## SUPPLIED PASSAGE
[Start of Attachment]
Like every new technology, 3D printing comes bundled with a new set of protocols, rules, codes and infrastructures. Addressing it can help us to cast a new light on the complex relationship between space and technology. Topics such as logistics, craftsmanship, industrial production, material expression, design and authorship are embedded within the discourse we would like to explore together. Putting aside the technical optimism introduced by developers and early adopters, we ask: what kind of architecture might be thought and built if 3D printing becomes the dominant mode of production? What are the ethical, political, and structural questions that should be addressed? And finally, how does it challenge the traditional role of the architect?

With the fourth session of Schwerpunkte we would like to initiate an experiment in collective thinking. We are testing the idea that critical thinking is a collective and active process, where different positions on the topic emerge through exhaustive discussions. Instead of presenting their research, participants are invited to use the proposed topic as a placeholder for probing their individual interests. Scholars from various fields can be beneficial in the discussion, for we believe that only an interdisciplinary working environment can help us address these crucial questions.

Participants’ initial ideas will be further developed during the discussions with our guests, who rather than taking the position of experts, will be invited to work with us and become the interlocutors of the discussion. Not only will they provide their expertise, but most importantly methods and approaches to think about the topic.

The goal of Schwerpunkte 4 is to articulate a wide range of positions on the topic and collectively publish them as: Schwerpunkte Notes. These positions have the potential to be further developed into research projects, papers, proposals.

Alessandra Ponte is Full professor at the École d’architecture, Université de Montréal. She has also taught at the Istituto Universitario di Architettura di Venezia (IUAV), Princeton University, Cornell University and Pratt Institute (New York). For the last seven years she has been responsible for the Phyllis Lambert International Seminar, annual events addressing current topics in landscape and architecture. She curated the exhibition Total Environment: Montreal 1965-1975 (Canadian Center for Architecture, Montreal, 2009) and collaborated to the exhibition and catalogue God & Co: François Dallegret Beyond the Bubble (with Laurent Stalder and Thomas Weaver, London: Architectural Association Publications, 2011). She has recently published a collection of essays on North American landscapes titled The House of Light and Entropy (London: AA Publications, 2014) and for the last three years she has been a member of the research group Future North, a project initiated by department of landscape and urbanism of AHO (Oslo) in collaboration with the Barents Institute.

Selected publications:

  • The House of Light and Entropy, Architectural Association (AA), London, 2014.
  • Monographie MAQ 03: Atelier Pierre Thibault,  L’architecture comme paysage /Architecture as Landscape,  catalogue of the exhibition Alessandra Ponte, Georges Teyssot eds., Montréal, 2014.
  • GOD & CO: François Dallegret beyond the Bubble, catalogue of the exhibition in collaboration with Laurent Stalder and Thomas Weaver, Architectural Association, School of Architecture, London 2011.
[End of Attachment]
## TRY IT
Using the text on Schwerpunkte 4 and 3D printing, answer these questions.
(a) Under what title will the positions on the topic be collectively published?
(b) At which institution is Alessandra Ponte Full professor?
(c) Which exhibition did she curate at the Canadian Center for Architecture in 2009?

## DATA SUPPLIED
[Start of Attachment]
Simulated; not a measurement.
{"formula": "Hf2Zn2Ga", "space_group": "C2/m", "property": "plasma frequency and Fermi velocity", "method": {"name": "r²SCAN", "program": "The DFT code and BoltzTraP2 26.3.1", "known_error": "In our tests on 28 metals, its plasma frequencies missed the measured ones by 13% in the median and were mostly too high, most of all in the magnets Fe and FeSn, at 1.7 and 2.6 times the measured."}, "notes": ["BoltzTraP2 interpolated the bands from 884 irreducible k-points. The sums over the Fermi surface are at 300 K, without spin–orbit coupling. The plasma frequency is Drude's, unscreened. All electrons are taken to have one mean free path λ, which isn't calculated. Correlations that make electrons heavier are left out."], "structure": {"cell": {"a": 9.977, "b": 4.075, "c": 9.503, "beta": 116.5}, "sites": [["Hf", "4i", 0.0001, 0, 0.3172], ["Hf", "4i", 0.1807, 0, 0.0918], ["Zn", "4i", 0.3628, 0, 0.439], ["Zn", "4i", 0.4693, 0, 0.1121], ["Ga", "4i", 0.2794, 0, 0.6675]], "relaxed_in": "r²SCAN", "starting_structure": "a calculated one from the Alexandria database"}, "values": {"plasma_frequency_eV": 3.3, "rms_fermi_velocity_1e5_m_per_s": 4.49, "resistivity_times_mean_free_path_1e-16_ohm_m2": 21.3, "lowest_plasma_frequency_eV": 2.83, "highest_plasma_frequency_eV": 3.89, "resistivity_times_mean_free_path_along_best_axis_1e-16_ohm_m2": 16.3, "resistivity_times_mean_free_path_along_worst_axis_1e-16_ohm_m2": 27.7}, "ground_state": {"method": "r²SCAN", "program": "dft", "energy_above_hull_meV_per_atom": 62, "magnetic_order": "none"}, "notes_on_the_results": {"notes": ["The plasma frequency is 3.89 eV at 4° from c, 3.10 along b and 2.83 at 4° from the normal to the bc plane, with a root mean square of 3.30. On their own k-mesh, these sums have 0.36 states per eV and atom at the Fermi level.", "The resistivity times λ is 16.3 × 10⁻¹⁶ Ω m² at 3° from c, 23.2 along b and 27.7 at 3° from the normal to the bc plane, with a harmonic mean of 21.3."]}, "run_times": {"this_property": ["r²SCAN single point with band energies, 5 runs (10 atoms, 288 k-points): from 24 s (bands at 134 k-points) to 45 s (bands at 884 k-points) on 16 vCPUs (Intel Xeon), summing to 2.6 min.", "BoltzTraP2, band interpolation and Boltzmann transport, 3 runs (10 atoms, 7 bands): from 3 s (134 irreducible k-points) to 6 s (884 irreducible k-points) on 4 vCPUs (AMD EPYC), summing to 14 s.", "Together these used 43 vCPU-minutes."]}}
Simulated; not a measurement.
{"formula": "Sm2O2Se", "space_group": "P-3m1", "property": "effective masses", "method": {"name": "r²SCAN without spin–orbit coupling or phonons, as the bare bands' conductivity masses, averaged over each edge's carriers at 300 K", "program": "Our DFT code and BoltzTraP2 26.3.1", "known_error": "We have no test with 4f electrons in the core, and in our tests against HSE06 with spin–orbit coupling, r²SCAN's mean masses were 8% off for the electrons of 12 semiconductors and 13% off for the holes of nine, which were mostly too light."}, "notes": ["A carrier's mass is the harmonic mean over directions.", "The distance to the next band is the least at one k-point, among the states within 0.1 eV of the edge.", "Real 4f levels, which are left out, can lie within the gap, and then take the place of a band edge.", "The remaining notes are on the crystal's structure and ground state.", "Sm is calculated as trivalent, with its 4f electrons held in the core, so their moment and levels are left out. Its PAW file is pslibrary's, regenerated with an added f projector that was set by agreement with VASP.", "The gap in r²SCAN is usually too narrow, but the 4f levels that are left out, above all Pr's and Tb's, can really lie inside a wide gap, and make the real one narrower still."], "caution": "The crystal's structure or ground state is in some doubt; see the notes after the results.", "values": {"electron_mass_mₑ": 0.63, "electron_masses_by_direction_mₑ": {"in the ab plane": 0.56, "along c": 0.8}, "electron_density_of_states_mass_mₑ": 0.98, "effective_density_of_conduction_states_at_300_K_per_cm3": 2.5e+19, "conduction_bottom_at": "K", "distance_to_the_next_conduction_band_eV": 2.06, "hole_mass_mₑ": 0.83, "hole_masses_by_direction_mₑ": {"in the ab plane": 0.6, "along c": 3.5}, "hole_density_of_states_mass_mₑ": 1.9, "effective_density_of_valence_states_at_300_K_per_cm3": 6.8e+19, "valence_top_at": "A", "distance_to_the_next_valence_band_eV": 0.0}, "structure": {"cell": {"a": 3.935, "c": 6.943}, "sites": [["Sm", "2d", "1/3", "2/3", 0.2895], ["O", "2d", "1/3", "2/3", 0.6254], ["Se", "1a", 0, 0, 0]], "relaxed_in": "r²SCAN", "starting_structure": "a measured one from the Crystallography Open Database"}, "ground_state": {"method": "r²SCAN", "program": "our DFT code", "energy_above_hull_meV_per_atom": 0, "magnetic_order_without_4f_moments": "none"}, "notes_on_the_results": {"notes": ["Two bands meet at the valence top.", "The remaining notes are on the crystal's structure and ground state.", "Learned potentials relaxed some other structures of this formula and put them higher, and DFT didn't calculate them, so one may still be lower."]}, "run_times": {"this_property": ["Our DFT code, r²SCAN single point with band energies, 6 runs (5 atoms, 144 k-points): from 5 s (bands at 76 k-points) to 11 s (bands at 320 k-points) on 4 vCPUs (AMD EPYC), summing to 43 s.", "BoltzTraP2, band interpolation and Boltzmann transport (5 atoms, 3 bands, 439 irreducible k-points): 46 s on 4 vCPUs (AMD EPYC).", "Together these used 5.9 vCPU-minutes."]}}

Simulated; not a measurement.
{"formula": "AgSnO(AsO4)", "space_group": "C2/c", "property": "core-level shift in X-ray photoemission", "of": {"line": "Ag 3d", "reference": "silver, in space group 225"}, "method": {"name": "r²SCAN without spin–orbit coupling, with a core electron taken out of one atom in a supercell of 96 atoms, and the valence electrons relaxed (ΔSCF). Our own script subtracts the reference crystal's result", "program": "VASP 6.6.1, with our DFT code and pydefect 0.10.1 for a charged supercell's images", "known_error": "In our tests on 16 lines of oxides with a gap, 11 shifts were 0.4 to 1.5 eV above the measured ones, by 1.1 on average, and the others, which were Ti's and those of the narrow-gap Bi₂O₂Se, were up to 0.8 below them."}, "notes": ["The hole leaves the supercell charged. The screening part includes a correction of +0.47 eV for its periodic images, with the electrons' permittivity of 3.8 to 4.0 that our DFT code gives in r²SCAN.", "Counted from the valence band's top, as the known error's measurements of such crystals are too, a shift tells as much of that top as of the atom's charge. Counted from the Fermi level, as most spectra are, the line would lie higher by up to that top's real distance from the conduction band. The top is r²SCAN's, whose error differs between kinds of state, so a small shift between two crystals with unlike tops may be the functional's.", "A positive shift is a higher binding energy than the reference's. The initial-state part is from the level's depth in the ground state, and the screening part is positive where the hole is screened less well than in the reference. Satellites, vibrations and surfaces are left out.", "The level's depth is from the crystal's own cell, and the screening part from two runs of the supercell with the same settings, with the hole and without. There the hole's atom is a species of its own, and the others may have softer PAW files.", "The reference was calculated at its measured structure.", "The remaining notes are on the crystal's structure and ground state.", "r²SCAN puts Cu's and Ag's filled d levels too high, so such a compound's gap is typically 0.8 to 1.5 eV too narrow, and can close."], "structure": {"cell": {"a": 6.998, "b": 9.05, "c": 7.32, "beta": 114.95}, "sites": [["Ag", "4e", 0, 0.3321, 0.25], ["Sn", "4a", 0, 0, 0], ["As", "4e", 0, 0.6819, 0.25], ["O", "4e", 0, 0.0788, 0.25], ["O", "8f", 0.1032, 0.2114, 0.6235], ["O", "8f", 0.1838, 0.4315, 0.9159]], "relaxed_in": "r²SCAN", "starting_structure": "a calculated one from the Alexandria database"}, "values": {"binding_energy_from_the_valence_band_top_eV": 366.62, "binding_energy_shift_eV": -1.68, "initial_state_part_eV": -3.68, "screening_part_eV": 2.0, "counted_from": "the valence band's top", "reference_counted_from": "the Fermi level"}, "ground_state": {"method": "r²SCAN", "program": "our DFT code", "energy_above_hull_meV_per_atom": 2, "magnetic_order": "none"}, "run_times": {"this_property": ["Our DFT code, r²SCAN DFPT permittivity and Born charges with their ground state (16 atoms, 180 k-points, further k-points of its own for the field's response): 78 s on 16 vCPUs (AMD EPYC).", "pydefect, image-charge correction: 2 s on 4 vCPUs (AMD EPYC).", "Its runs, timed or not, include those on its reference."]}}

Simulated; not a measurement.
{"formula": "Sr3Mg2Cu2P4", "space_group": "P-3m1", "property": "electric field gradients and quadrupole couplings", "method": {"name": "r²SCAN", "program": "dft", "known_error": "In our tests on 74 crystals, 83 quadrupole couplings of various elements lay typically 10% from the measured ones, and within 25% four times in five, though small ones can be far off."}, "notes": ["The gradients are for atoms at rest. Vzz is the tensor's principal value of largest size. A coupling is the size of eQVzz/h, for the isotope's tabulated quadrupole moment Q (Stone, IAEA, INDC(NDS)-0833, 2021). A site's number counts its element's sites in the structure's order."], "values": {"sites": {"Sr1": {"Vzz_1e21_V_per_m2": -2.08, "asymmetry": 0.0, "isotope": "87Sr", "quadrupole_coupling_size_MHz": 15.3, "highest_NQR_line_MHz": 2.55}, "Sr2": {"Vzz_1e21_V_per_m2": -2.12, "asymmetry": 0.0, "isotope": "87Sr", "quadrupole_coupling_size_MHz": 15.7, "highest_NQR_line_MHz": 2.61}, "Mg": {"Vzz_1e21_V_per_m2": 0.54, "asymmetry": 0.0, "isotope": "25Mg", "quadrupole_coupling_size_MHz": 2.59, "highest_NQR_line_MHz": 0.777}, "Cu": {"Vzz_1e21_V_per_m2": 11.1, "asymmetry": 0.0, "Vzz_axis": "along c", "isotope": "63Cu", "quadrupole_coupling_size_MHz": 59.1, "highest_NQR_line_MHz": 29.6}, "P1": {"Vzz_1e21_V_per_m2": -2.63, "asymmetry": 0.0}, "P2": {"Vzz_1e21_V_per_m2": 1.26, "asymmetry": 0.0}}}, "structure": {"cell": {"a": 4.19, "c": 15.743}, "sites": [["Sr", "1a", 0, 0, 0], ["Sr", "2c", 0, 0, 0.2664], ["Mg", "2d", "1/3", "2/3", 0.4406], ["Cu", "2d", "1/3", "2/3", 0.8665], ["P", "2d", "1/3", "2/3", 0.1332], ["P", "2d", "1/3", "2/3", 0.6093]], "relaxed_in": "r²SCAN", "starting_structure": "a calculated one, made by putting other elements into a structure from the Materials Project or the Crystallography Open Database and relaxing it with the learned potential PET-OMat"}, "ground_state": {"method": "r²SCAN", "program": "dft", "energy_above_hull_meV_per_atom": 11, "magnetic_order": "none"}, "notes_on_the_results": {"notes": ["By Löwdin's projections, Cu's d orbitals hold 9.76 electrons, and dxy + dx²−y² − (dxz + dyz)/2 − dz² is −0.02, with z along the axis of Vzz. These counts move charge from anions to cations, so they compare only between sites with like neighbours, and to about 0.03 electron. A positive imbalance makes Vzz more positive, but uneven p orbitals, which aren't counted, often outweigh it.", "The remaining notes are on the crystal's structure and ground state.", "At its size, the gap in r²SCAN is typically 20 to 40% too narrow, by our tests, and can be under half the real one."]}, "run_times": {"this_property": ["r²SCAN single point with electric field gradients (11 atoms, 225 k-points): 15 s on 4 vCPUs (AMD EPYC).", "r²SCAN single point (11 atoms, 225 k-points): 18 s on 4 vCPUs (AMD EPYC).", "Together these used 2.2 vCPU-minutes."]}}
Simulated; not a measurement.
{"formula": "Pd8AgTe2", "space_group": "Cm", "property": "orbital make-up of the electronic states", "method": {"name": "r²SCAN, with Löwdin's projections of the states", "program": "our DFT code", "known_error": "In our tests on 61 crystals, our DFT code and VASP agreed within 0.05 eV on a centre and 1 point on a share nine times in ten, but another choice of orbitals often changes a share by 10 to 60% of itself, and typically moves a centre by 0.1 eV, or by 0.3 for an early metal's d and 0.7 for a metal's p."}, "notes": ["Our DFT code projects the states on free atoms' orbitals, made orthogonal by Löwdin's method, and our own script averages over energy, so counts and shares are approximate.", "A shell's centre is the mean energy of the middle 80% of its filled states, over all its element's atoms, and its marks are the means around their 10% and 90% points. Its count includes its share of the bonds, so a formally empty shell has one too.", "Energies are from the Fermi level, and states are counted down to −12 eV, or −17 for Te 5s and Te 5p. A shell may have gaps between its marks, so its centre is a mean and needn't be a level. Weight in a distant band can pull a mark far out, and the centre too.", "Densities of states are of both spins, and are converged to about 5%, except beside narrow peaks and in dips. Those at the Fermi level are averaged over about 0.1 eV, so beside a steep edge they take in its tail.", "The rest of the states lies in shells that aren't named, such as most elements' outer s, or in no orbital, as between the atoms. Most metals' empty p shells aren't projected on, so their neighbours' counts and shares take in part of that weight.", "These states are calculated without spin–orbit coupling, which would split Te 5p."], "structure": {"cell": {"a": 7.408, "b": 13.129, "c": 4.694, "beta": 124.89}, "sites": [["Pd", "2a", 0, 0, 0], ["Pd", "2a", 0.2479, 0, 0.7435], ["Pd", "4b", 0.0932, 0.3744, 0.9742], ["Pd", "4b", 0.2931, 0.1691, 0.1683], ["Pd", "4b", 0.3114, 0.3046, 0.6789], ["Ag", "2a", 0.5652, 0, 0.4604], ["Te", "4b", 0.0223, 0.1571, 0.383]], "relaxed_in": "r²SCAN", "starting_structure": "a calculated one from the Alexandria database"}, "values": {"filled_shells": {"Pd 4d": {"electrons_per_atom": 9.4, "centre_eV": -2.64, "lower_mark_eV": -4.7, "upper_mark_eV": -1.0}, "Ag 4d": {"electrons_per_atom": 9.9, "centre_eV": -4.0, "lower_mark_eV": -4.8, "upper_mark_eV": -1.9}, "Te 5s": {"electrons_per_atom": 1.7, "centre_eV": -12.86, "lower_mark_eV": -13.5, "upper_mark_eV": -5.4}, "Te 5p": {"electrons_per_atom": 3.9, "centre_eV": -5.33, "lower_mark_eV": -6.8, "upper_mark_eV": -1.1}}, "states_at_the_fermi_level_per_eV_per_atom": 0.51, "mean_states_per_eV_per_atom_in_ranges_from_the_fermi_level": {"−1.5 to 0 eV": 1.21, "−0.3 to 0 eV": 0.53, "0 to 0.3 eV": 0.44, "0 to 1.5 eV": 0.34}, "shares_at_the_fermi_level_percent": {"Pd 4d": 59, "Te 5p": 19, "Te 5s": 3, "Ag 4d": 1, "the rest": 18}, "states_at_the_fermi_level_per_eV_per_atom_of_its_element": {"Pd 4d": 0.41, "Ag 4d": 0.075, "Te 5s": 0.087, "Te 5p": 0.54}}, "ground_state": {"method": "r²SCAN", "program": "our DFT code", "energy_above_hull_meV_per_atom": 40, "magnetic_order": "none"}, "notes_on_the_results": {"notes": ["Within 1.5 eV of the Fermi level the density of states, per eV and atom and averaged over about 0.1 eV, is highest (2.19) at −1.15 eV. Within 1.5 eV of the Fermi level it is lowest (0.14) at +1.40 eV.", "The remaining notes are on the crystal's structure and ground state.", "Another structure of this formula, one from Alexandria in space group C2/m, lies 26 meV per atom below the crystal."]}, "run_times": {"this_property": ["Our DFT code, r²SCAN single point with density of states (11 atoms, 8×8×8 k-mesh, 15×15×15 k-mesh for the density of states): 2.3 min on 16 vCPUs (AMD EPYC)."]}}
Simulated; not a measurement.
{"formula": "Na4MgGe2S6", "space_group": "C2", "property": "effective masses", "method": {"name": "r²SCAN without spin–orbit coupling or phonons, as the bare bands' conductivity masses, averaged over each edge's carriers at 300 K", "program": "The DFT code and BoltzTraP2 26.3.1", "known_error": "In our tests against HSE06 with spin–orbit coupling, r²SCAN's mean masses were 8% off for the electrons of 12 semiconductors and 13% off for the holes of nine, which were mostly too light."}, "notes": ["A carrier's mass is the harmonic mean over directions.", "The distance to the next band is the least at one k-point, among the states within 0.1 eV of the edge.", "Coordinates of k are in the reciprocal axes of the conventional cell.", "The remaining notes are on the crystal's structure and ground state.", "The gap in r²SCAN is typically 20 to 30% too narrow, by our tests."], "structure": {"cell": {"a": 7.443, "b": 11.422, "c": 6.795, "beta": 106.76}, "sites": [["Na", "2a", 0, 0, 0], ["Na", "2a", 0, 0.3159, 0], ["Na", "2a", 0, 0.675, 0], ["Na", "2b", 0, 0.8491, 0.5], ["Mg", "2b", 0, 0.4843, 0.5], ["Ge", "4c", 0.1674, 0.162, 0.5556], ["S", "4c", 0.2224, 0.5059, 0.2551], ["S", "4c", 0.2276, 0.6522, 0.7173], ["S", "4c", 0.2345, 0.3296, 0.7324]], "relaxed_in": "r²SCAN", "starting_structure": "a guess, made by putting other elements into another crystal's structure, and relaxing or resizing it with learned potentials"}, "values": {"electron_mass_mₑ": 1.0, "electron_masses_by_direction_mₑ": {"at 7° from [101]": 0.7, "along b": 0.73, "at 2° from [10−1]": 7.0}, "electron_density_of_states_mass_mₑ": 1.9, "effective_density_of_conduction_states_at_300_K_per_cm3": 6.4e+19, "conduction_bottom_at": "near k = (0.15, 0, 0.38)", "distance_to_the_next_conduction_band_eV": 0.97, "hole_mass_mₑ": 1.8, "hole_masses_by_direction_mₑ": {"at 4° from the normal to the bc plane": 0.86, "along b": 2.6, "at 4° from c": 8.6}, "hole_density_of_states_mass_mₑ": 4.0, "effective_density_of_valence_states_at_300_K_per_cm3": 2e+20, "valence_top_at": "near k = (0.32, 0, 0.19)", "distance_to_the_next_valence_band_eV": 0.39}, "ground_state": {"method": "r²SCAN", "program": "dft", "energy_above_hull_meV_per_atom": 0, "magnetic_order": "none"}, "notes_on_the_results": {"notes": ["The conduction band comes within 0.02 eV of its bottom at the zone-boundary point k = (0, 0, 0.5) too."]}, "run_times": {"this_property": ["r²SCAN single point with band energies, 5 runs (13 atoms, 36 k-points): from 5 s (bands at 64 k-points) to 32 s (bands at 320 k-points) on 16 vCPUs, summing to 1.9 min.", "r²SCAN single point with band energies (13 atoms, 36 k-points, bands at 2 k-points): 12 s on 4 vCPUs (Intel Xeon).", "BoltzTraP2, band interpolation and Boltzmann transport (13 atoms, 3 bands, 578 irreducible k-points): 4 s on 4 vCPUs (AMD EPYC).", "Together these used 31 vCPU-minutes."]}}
[End of Attachment]
## RESULT
(a) Schwerpunkte Notes
(b) The École d’architecture, Université de Montréal
(c) Total Environment: Montreal 1965-1975